List the three topics that, according to the article on building a Data Studio fitness leaderboard, were covered in the writer's last three posts.

*** SOURCE DOCUMENT ***

Building a Data Studio Fitness Leaderboard

It may not be the leaderboard at Augusta, but the #PanderaFitnessClub is all about having a leaderboard. In the past few posts I’ve gone through various topics leading up to this, the capstone on my series of building a Fitness Leaderboard. In my last three posts I covered how I went about:

Designing the Architecture I would need
Implementing a Data Vault in BigQuery
Building of the Pipelines

In this article I will focus on building out a Data Studio dashboard to actually be able to serve out to the members of the #PanderaFitnessClub community. To circle back on the why, we were utilizing Strava to track friendly competitions in our community. However the way the Strava clubs are built it only allowed for ranking in the leaderboards based on swim, bike, or run activities. This left many of our members out, whether they lifted weights, walked, hiked, surfed, or even played badminton, we wanted everyone to be able to participate and this dashboard would help in that.

One of the big things about #PanderaFitnessClub is it is not about who is the fastest, or who can ride the farthest. It’s a community of encouragement and support to get as many people active as possible. So when it came time to build our leaderboard, we didn’t want the focus to be on participating, and participating often. We went with metrics that reflected that while still having some things to tangibly compete on:

Most Overall TIme (Month) 2 points: Who had the most time logged in a month long period.

*** RECORDED INFORMATION ***

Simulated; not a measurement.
{"formula": "Ca2RhCuIn", "space_group": "Imm2", "property": "orbital make-up of the electronic states", "method": {"name": "r²SCAN, with Löwdin's projections of the states", "program": "our DFT code", "known_error": "In our tests on 61 crystals, our DFT code and VASP agreed within 0.05 eV on a centre and 1 point on a share nine times in ten, but another choice of orbitals often changes a share by 10 to 60% of itself, and typically moves a centre by 0.1 eV, or by 0.3 for an early metal's d and 0.7 for a metal's p."}, "notes": ["Our DFT code projects the states on free atoms' orbitals, made orthogonal by Löwdin's method, and our own script averages over energy, so counts and shares are approximate.", "A shell's centre is the mean energy of the middle 80% of its filled states, over all its element's atoms, and its marks are the means around their 10% and 90% points. Its count includes its share of the bonds, so a formally empty shell has one too.", "Energies are from the Fermi level, and states are counted down to −12 eV, or −17 for In 5s and In 5p. A shell may have gaps between its marks, so its centre is a mean and needn't be a level. Weight in a distant band can pull a mark far out, and the centre too.", "Densities of states are of both spins, and are converged to about 5%, except beside narrow peaks and in dips. Those at the Fermi level are averaged over about 0.1 eV, so beside a steep edge they take in its tail.", "The rest of the states lies in shells that aren't named, such as most elements' outer s, or in no orbital, as between the atoms. Most metals' empty p shells aren't projected on, so their neighbours' counts and shares take in part of that weight.", "The empty d shell of Ca is projected on for the shares, and not for the counts.", "The d shell of Ca is wide enough to take in part of the neighbours' states, so its weight at the Fermi level can be too high.", "These states are calculated without spin–orbit coupling, which would split In 5p."], "values": {"filled_shells": {"Rh 4d": {"electrons_per_atom": 8.8, "centre_eV": -1.97, "lower_mark_eV": -3.3, "upper_mark_eV": -1.1}, "Cu 3d": {"electrons_per_atom": 9.8, "centre_eV": -3.12, "lower_mark_eV": -3.4, "upper_mark_eV": -2.3}, "In 5s": {"electrons_per_atom": 1.5, "centre_eV": -5.84, "lower_mark_eV": -7.1, "upper_mark_eV": -1.6}, "In 5p": {"electrons_per_atom": 2.8, "centre_eV": -2.38, "lower_mark_eV": -4.2, "upper_mark_eV": -0.3}}, "states_at_the_fermi_level_per_eV_per_atom": 0.55, "mean_states_per_eV_per_atom_in_ranges_from_the_fermi_level": {"−1.5 to 0 eV": 0.5, "−0.3 to 0 eV": 0.49, "0 to 0.3 eV": 0.63, "0 to 1.5 eV": 0.54}, "shares_at_the_fermi_level_percent": {"In 5p": 34, "Ca 3d": 23, "Rh 4d": 20, "Cu 3d": 3, "In 5s": 2, "the rest": 18}, "states_at_the_fermi_level_per_eV_per_atom_of_its_element": {"Ca 3d": 0.31, "Rh 4d": 0.55, "Cu 3d": 0.096, "In 5s": 0.043, "In 5p": 0.94}}, "structure": {"cell": {"a": 4.376, "b": 8.879, "c": 5.675}, "sites": [["Ca", "4d", 0, 0.3, 0], ["Rh", "2a", 0, 0, 0.2782], ["Cu", "2a", 0, 0, 0.7299], ["In", "2b", 0, 0.5, 0.5069]], "relaxed_in": "r²SCAN", "starting_structure": "a calculated one from the Open Quantum Materials Database"}, "ground_state": {"method": "r²SCAN", "program": "our DFT code", "energy_above_hull_meV_per_atom": 16, "magnetic_order": "none"}, "notes_on_the_results": {"notes": ["Within 1.5 eV of the Fermi level the density of states, per eV and atom and averaged over about 0.1 eV, is highest (1.11) at the lower end of that range. Within 1.5 eV of the Fermi level it is lowest (0.41) at +1.45 eV."]}, "run_times": {"this_property": ["Our DFT code, r²SCAN single point with density of states, 2 runs (5 atoms, 9×9×9 k-mesh, 17×17×17 k-mesh for the density of states): 32 to 34 s each on 16 vCPUs (AMD EPYC).", "Of these, the runs added for the analysis of the shells (methods run: r²SCAN) used 8.5 vCPU-minutes.", "Of these, the runs added for the analysis of the Fermi level (methods run: r²SCAN) used 9.1 vCPU-minutes.", "A calculation may also rest on runs that weren't added for it."]}}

***

*SOLUTION BELOW*
The last three posts covered designing the architecture the writer would need, implementing a Data Vault in BigQuery, and building the pipelines.